- Text under study
▽

The Readerware Newsletter
Welcome to The Readerware Newsletter.
Readerware 1.95 - Important Announcement
Readerware 1.95 is an important maintenance release, all users should upgrade.
Recently The Library of Congress contacted Readerware about
traffic to their web site. A recent crash of the LOC site
may have been caused inadvertently by a Readerware user flooding the web
site with requests.
For the average Readerware user, this is not an issue. If you use a dial up connection
to the internet, the speed of your connection means that traffic will not cause
problems. Even using a home based high speed connection like DSL or cable, it is
difficult to generate the kind of traffic that caused problems at the LOC site.
But if you are using Readerware at the office with a direct internet connection,
it is possible to flood a site with requests, especially if you are getting a lot
of not found errors.
To avoid this problem, Readerware 1.95 now incorporates a traffic "governor" that
will ensure that no web site is flooded with requests. The way this operates is
that before sending a request to a web site, Readerware checks the elapsed time since
the last request was sent. If below a certain threshold, Readerware will wait
before sending the next request.
For those of you with slow dial up connections it probably won't make any difference,
you will already naturally be above the threshold. So this governor will not make
an already slow connection slower still. But if you do have a high speed connection
you may notice that some batches take longer to process. None of this effects
manual lookups using the Readerware browser.
I hope this will resolve the problems with The Library of Congress and prevent similar
problems from occurring at other sites. I would just like to point out that The
Library of Congress have been very supportive and worked with us to resolve these
issues. According to the LOC, "Our system is still somewhat new and we limit
access to 250 simultaneous users. We are at that maximum number from
9:00 am until 4:00 pm Monday through Friday. Batch search facilities make
it difficult for the average user to compete."
So, please upgrade to Readerware 1.95 as soon as possible. If you do want to
run a large batch at the Library of Congress site, consider doing it outside
their peak hours. Thank you for your cooperation.
Other Readerware 1.95 Features
There are other reasons to upgrade to Readerware 1.95. Some URL handling
changes at Borders and 1BookStreet required a fix, so if you access those
sites you will want to upgrade. There are new sites and other minor
enhancements:
Plus some enhancements to support the new extraction customization facility. You
can read all about this powerful new feature below.
Readerware gets Wired!

△

- Activity
Using the Readerware newsletter above, please answer these short questions.
(a) What does Readerware 1.95 check before it sends a request to a web site?
(b) To how many simultaneous users does the LOC say it limits access?
(c) URL handling changes at which two sites required a fix?

- Supplied records
▽

gaseous RuCp⁺ (singlet, cation of: (cyclopentadienyl)ruthenium) was studied in ωB97X-D3(BJ), where its Ru–C interatomic distance (central atom to ligand) equals 2.093 angstrom.
Within ωB97M-V//ωB97X-D3(BJ), the gas-phase dissociation Ga(CH2tBu)Cl2⁻ → Ga(CH2tBu)Cl⁻ + Cl (remark: not checked against measurements) is found to have a D(0 K) of 3.60 eV.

First-principles data

According to rev-vdW-DF2, the surface reaction CH3NCH(ads) + O(ads) → CH3NC(ads) + OH(ads) on Mo(321) (remark: not checked against measurements) has a reaction energy relative to isolated adsorbed species, without coadsorbate interactions of 0.35 eV.

According to optB88-vdW//rev-vdW-DF2, the reaction CH3C(C)CH* → CH3CC* + CH* on Ru(10-11) (remark: not checked against measurements) has a reaction energy relative to isolated adsorbed species, without coadsorbate interactions of -0.68 eV.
DFT results

formula & symmetry & theory & mean atomic volume [A^3/atom] & observed \\
\hline
Al$_{2}$SnO$_{5}$ & Cmcm & PBEsol & 11 & - \\
ordered Sc$_{0.2}$In$_{0.2}$Ga$_{0.2}$Al$_{0.4}$N & Cm & PBEsol & 12 & - \\
TiW & P21/m & r2SCAN & 16 & - \\
SnPtS$_{4}$ & C2/m & PET-MAD-S 1.6+D3(BJ) (machine-learned potential) & 21 & - \\
WMo$_{2}$C$_{3}$ & P-6m2 & PET-OMat-S (machine-learned potential) & 10 & - \\
Cd6Zn4S6TeSe3 & P1 & PET-OMAD-S (machine-learned potential) & 24 & - \\
zircon-type BTaO$_{4}$ & - & SevenNet-0 (machine-learned potential) & 9 & volume 8.82 Å³/atom (diffraction) \\
Nb$_{3}$AlCN$_{3}$ & Pmm2 & r2SCAN & 10 & - \\
NiAs-type AuSn & - & MACE-MPA-0 (machine-learned potential) & 24 & volume 22.35 Å³/atom (diffraction) \\
AuGa & C2 & PBEsol & 19 & AuGa (Pnma): volume 17.14 Å³/atom (diffraction) \\
ordered Cd$_{0.6}$Hg$_{0.4}$S$_{0.2}$Te$_{0.8}$ & Cm & PET-MAD-S 1.6 (machine-learned potential) & 33 & - \\
HfNBr & Pmmn & optB88-vdW & 21 & volume 21.12 Å³/atom (diffraction) \\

First-principles data

- decomposition of chemisorbed or physisorbed CH<sub>3</sub>CH<sub>2</sub>C to surface-bound CH<sub>3</sub>CHC and H on N/Ti-terminated TiN(100): rev-vdW-DF2 (remark: not checked against measurements) surface reaction energy ΔE, each adsorbate in its own cell 0.55 eV
- dissociation of adsorbed NHN into adsorbed NH and N on Ir(111): optB88-vdW//rev-vdW-DF2 (remark: not checked against measurements) surface reaction energy ΔE, each adsorbate in its own cell -1.17 eV
- I atom transfer from adsorbed AlFI<sub>2</sub> to the Al-terminated Al<sub>3</sub>Ta(110) surface, leaving AlFI*: optB88-vdW//rev-vdW-DF2 (remark: this method puts whole depositions too far uphill) surface reaction energy ΔE, each adsorbate in its own cell 0.47 eV
- a-Hf<sub>2</sub>Si<sub>2</sub>O<sub>5</sub>N<sub>2</sub>, reaction Hf-N + HF → Hf-F + H-N of one molecule with one Hf-N bond, at one Hf–N bond taken as typical, 2 Å long and at 100° and 139° to the leaving atom's other bonds, attacked Hf coordinated to 5 O and 1 N, leaving N to 2 Si and 1 Hf: r2SCAN on r2SCAN+rVV10 geometries (remark: the same calculation in r2SCAN+rVV10 missed its lab check on reaction energies; a learned potential made the glass; other bonds change too; the search is unsure in glasses with a metal; the molecule splits at another bond first; the attacked bond doesn't fully break) E(product) − E(empty glass) − E(free molecule) -0.48 eV
- H atom transfer from adsorbed CH<sub>2</sub>CC to the Si-terminated (112) surface of tetragonal MoSi<sub>2</sub>, leaving CHCC*: RPBE//rev-vdW-DF2 (remark: not checked against measurements) surface reaction energy ΔE, each adsorbate in its own cell -0.42 eV
- amorphous SiO<sub>2</sub> with 4.1 OH/nm², reaction Ru(tmm)(CO)3 → Ru(tmm)(CO)2* + CO (Ru(tmm)(CO)3 = tricarbonyl(trimethylenemethane)ruthenium) at a full inhibitor layer of CF3COOH (bound by CF3COOH + OH* → C2O2F3* + H2O; 3.4 per nm²), less one molecule per cell,, slab cell with a surface area of 1.45 nm²: rev-vdW-DF2//r2SCAN+rVV10 (remark: not checked against measurements; one patch of a glass that a learned potential made; the slab has a lower form) energy change of reaction from isolated reactants to adsorbed products 1.19 eV, reaction energy from the separated reactants to the separated products 1.35 eV
- bare β-Si<sub>3</sub>N<sub>4</sub>(0001), reaction HfCl3* → HfCl2* + Cl* (further dissociation; following HfCl4 → HfCl3* + Cl*; the grafted Hf is bonded to three N of the surface), lateral cell area of 1.50 nm²: RPBE//r2SCAN+rVV10 (remark: not checked against measurements) ΔE<sub>rxn</sub> 0.67 eV
- 2×2-reconstructed GaN(0001) surface with N adatoms and H coverage, reaction H* + H* → H2(g) (recombinative desorption) at an adatom and the nearest rest atom (N-H and Ga-H), lateral cell area of 1.05 nm²: ωB97M-V//r2SCAN+rVV10 (remark: not checked against measurements) E<sub>rxn</sub> to fully separated products 3.21 eV, reaction energy with products still adsorbed 3.01 eV, ΔE<sub>des</sub> of the gaseous product 0.20 eV
- elementary step H<sub>2</sub>* + Cl* → HCl* + H* on RuAl(100) with Al termination: rev-vdW-DF2 (remark: not checked against measurements) surface reaction energy ΔE, each adsorbate in its own cell 1.49 eV
- reaction NH<sub>3</sub>* + Cl* → NH<sub>2</sub>* + HCl* on the Mo(110) surface: rev-vdW-DF2 (remark: not checked against measurements) surface reaction energy ΔE, each adsorbate in its own cell 1.66 eV
- reaction Ru(chd)* → Ru(cyclo[CH2CHCHCHCHCH])* + H* on Ru(10-11), chd: 1,3-cyclohexadiene: rev-vdW-DF2 (remark: this method puts whole depositions too far uphill) surface reaction energy ΔE, each adsorbate in its own cell -0.67 eV
- reaction Co(tmeda)Cl2* + Si* → Co(tmeda)Cl* + SiCl* on Si-terminated CoSi2(111), tmeda: tetramethylethylenediamine: r2SCAN+rVV10//rev-vdW-DF2 (remark: this method puts whole depositions too far uphill) surface reaction energy ΔE, each adsorbate in its own cell -0.90 eV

| Crystal | System | Theory | Remark | Result |
|---|---|---|---|---|
| HF-mediated Si–O bond scission in the SiO₂ model cluster Si(OSiH₃)(OH)₂-OH in water | 3 extra explicit H2O, [etchant] = 1 M, associative alternative to the lowest pathway found | DLPNO-CCSD(T)/CBS//B3LYP-D4 plus ωB97M-V/SMD solvation | this method missed its lab check | Gibbs energy barrier at 25 °C (largest rise from the reactants or any minimum reached first) 72.1 kJ/mol |
| aqueous cleavage of the Si-O bond of Si(CH3)2-O in the ring Si(CH3)2O(SiH2O)2 (a cluster model of a low-k organosilicate) by acid hydrolysis with H3O⁺ | direct mechanism with no adduct intermediate, 3 additional explicit waters, etchant concentration 1 mol/L | PBE0-D3(BJ)/SMD//B3LYP-D4 | this method missed its lab check; probably too high, as the hydronium must stay beside the bond | Gibbs energy barrier at 25 °C (largest rise from the reactants or any minimum reached first) 102.6 kJ/mol; log10 of the Eyring rate per bond in s⁻¹ (25 °C, 1 mol/L of etchant) -5.2 |
| NH₃-assisted reaction of H2O with Si(OSiH₃)₃-F (a fluorinated SiO₂ model cluster) that breaks the Si-F bond in aqueous solution | 3 extra explicit H2O, [etchant] = 1 M, associative alternative to the lowest pathway found | ωB97M-V/SMD//B3LYP-D4 | this method missed its lab check | Gibbs energy barrier at 25 °C (largest rise from the reactants or any minimum reached first) 53.3 kJ/mol |
| aqueous cleavage of the Ge-O bond of Ge(OH)3-OSiH3 (a cluster model of SiGe's oxide) by NH2OH (by its O) | 3 extra explicit H2O, [etchant] = 1 M, associative alternative to the lowest pathway found | ωB97M-V/SMD//B3LYP-D4 | this method missed its lab check | Gibbs energy barrier at 25 °C (largest rise from the reactants or any minimum reached first) 60.7 kJ/mol |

△

- Completed exercise
(a) The elapsed time since the last request was sent.
(b) 250.
(c) Borders and 1BookStreet.